## INSTRUCTIONS TO FOLLOW
Scan the data below for lines holding the word "measured", and copy each line found.

## GIVEN DATA
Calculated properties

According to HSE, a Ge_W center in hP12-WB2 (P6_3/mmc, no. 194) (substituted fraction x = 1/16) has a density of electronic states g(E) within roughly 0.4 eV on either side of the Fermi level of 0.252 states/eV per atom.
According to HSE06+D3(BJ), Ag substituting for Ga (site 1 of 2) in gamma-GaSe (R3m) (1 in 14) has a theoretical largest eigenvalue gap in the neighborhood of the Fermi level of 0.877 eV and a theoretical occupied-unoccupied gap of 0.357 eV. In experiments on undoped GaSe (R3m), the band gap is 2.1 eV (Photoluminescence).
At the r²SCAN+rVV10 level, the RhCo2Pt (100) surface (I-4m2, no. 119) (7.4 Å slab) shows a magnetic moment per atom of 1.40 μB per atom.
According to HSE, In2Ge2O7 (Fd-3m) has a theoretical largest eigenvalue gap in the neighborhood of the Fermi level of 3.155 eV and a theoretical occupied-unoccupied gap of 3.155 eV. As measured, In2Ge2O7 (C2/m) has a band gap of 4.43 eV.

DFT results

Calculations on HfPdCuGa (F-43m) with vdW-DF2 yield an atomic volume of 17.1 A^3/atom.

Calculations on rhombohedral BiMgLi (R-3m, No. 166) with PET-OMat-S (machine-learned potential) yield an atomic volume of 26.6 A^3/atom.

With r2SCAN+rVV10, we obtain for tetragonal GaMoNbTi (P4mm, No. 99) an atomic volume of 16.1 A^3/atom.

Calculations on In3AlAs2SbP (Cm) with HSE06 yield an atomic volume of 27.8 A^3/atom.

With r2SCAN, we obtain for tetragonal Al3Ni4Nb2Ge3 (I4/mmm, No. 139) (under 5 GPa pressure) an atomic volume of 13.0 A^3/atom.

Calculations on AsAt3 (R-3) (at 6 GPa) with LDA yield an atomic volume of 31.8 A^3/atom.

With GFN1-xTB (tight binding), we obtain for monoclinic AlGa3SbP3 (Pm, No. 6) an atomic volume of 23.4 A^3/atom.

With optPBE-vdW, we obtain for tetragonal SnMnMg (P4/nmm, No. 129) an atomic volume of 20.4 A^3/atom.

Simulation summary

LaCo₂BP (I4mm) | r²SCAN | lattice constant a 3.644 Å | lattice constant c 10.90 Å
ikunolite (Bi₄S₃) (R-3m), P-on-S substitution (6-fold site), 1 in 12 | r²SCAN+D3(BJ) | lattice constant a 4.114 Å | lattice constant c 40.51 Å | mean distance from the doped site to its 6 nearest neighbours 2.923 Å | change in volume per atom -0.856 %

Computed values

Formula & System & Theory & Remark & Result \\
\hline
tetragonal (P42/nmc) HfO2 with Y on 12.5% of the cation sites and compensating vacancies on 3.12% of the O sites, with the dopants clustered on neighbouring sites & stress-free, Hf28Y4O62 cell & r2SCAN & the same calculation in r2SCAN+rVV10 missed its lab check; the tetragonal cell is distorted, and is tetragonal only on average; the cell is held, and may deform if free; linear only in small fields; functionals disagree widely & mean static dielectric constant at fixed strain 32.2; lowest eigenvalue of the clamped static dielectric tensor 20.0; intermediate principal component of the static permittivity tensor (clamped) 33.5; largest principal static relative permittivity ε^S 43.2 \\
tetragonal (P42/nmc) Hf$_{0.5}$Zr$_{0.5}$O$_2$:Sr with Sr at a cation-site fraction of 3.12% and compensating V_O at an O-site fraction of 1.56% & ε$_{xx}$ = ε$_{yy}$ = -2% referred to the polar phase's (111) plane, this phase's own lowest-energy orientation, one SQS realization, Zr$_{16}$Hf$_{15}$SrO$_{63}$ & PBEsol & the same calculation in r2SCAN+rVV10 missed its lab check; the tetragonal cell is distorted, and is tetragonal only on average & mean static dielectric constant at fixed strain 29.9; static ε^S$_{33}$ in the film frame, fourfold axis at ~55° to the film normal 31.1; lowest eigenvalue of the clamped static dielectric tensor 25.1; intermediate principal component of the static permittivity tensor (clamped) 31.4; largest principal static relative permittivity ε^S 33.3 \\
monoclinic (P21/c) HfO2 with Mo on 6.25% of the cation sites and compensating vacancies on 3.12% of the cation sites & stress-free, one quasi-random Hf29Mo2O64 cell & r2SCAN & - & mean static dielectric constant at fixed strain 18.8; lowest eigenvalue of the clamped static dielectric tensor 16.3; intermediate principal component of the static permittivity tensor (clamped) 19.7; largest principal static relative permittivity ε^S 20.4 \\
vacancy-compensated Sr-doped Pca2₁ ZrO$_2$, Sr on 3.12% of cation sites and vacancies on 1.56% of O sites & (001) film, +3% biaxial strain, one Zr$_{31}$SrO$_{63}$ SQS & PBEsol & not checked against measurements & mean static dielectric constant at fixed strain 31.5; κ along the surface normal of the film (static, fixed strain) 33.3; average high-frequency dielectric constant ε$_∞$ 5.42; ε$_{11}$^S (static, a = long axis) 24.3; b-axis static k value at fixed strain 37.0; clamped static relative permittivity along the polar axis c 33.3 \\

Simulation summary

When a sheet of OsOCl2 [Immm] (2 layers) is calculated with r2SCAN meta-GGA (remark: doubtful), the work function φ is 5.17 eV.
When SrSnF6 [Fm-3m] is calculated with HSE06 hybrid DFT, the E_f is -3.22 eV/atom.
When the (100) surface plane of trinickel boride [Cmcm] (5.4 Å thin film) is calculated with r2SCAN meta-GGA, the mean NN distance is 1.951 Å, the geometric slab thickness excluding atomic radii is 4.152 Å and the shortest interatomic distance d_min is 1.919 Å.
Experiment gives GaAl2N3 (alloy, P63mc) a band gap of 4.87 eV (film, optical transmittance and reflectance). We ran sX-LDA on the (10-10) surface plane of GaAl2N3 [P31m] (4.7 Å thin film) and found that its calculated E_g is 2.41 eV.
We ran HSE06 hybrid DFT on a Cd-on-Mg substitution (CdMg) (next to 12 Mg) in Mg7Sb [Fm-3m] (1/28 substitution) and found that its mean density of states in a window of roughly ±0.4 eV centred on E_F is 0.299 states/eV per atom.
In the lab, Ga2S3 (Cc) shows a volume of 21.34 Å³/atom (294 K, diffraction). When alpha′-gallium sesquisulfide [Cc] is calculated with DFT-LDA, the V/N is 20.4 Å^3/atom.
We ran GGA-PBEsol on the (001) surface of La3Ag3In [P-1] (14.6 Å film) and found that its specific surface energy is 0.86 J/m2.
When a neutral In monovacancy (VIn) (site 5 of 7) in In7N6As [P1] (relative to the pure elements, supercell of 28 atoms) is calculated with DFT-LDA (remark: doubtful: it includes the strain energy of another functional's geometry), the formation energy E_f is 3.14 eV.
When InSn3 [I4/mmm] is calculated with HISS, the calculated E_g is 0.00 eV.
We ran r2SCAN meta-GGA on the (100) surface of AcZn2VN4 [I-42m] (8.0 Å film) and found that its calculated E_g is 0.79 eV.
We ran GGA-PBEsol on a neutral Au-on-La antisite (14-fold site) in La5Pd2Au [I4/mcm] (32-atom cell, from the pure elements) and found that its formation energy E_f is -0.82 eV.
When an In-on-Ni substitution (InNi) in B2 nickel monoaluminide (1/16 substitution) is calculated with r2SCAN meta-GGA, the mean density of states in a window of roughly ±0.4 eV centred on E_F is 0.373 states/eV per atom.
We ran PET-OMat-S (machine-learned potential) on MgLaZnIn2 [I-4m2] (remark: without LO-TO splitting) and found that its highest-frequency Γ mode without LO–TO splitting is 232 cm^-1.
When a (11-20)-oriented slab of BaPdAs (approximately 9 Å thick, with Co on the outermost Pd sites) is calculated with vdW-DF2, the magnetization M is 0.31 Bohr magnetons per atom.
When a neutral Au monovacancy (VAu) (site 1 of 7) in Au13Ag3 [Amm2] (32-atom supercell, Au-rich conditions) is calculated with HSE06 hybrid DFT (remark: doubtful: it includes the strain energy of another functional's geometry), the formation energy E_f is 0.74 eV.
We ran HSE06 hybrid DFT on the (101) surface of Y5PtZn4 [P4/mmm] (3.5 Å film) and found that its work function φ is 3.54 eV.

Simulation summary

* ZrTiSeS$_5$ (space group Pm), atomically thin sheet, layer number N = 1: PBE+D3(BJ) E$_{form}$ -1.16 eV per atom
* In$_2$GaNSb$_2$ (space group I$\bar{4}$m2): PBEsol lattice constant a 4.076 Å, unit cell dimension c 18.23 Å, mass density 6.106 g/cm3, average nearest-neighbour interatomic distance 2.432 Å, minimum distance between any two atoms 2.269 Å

--

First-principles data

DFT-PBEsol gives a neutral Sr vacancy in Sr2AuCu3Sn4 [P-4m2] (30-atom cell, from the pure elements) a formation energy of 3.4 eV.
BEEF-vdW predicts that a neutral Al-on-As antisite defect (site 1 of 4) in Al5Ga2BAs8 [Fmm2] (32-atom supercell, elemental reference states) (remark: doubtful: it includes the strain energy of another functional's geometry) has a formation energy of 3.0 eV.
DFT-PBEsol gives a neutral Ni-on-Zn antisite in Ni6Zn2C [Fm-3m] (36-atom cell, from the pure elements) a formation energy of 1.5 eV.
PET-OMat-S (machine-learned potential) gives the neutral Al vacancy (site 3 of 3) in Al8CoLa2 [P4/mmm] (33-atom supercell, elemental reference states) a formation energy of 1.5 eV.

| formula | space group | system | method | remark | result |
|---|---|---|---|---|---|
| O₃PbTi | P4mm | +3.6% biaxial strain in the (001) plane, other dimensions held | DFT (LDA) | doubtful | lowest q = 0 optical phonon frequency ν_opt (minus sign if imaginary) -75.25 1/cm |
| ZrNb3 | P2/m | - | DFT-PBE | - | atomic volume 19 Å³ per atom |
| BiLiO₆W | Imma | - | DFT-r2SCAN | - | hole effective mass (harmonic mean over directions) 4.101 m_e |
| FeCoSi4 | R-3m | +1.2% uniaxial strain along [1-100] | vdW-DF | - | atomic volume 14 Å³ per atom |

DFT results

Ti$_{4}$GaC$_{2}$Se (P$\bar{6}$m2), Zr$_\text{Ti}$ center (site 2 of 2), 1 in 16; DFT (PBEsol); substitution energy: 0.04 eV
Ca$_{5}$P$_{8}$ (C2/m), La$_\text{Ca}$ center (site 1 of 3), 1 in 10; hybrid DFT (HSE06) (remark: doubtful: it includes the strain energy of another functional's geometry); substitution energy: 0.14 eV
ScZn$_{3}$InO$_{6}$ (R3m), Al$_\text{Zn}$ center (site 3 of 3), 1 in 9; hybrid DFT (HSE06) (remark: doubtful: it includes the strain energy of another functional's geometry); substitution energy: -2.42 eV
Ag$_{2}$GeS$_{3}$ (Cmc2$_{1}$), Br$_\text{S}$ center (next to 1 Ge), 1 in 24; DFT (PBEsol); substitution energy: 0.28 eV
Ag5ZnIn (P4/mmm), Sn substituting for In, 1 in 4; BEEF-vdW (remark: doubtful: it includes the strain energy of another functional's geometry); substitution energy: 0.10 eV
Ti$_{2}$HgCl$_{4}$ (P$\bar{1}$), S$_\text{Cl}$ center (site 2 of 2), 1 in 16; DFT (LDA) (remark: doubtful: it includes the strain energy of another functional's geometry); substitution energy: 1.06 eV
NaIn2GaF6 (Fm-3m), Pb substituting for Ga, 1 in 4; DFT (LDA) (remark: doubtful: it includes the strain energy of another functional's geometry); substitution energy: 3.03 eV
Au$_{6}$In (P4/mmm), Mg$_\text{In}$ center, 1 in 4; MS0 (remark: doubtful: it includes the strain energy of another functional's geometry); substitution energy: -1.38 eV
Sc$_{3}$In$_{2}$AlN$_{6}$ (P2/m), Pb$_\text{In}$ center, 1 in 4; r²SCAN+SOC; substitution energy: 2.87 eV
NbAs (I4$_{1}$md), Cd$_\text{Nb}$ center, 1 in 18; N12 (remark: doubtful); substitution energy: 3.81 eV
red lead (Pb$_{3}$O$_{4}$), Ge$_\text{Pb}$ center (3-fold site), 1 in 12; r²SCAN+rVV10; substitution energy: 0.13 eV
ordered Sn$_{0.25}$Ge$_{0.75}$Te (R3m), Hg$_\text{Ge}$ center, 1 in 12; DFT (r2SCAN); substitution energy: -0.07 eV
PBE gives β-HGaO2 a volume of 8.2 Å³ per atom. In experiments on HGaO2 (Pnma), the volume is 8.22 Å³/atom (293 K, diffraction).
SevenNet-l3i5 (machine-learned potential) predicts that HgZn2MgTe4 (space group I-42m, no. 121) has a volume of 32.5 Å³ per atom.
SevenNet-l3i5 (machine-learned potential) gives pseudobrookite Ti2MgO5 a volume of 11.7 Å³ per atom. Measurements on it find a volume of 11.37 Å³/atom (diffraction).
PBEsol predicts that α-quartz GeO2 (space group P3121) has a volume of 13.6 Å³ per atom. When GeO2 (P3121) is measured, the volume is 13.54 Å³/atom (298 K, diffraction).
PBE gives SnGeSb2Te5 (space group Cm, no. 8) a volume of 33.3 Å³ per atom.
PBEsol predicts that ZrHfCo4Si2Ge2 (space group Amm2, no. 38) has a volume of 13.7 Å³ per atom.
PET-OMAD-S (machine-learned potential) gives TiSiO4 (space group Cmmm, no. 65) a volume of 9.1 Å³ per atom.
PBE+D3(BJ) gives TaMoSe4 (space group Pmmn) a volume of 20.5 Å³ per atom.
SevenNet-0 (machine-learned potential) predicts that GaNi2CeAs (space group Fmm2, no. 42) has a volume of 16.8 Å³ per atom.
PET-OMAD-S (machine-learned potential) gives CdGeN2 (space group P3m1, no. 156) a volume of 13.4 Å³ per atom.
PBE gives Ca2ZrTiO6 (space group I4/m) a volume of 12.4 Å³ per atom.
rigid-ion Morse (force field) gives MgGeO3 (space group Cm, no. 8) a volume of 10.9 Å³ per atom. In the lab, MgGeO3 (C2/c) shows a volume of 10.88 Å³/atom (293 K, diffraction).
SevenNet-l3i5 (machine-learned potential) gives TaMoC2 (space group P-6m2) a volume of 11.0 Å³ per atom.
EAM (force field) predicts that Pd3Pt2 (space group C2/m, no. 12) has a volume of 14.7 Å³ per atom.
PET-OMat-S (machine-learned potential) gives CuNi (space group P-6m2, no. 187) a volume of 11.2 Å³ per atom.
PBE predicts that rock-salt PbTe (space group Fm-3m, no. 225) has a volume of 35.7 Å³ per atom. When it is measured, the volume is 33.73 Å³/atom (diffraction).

...

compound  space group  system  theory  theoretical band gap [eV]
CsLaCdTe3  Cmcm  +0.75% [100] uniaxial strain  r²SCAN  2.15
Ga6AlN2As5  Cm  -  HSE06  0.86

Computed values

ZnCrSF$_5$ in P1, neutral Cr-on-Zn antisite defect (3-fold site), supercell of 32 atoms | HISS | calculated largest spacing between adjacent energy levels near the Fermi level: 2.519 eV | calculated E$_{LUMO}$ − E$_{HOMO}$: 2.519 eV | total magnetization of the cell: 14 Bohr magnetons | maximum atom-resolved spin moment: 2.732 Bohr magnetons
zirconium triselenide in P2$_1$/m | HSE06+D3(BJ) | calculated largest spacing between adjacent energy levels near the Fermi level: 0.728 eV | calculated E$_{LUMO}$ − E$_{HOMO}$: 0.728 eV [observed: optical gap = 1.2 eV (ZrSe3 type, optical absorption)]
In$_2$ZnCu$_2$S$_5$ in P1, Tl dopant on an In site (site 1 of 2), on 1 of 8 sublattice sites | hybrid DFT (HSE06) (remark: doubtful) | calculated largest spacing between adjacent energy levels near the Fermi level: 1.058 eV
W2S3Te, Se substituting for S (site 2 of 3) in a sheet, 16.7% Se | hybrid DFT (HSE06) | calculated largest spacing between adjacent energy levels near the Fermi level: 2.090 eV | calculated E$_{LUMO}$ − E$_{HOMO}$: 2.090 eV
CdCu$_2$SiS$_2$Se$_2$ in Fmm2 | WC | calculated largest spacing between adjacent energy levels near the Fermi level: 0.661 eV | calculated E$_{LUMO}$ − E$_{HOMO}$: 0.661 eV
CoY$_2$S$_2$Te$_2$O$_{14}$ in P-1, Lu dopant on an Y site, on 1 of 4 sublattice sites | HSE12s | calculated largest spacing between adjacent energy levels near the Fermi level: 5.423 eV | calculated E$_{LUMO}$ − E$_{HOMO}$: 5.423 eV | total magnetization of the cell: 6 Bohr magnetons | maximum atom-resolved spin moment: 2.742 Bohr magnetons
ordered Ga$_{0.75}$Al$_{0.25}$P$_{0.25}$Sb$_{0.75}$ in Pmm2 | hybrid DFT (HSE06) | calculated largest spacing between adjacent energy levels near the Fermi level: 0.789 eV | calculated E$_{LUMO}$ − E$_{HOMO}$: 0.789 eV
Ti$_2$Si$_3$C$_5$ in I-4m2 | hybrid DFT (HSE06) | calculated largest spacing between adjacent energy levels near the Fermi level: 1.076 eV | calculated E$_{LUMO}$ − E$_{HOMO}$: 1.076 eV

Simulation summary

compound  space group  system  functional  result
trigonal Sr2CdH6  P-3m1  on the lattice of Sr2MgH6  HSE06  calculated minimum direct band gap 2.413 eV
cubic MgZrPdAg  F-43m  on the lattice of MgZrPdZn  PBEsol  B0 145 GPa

## WRITTEN RESPONSE
According to HSE, In2Ge2O7 (Fd-3m) has a theoretical largest eigenvalue gap in the neighborhood of the Fermi level of 3.155 eV and a theoretical occupied-unoccupied gap of 3.155 eV. As measured, In2Ge2O7 (C2/m) has a band gap of 4.43 eV.
PBEsol predicts that α-quartz GeO2 (space group P3121) has a volume of 13.6 Å³ per atom. When GeO2 (P3121) is measured, the volume is 13.54 Å³/atom (298 K, diffraction).
PBE predicts that rock-salt PbTe (space group Fm-3m, no. 225) has a volume of 35.7 Å³ per atom. When it is measured, the volume is 33.73 Å³/atom (diffraction).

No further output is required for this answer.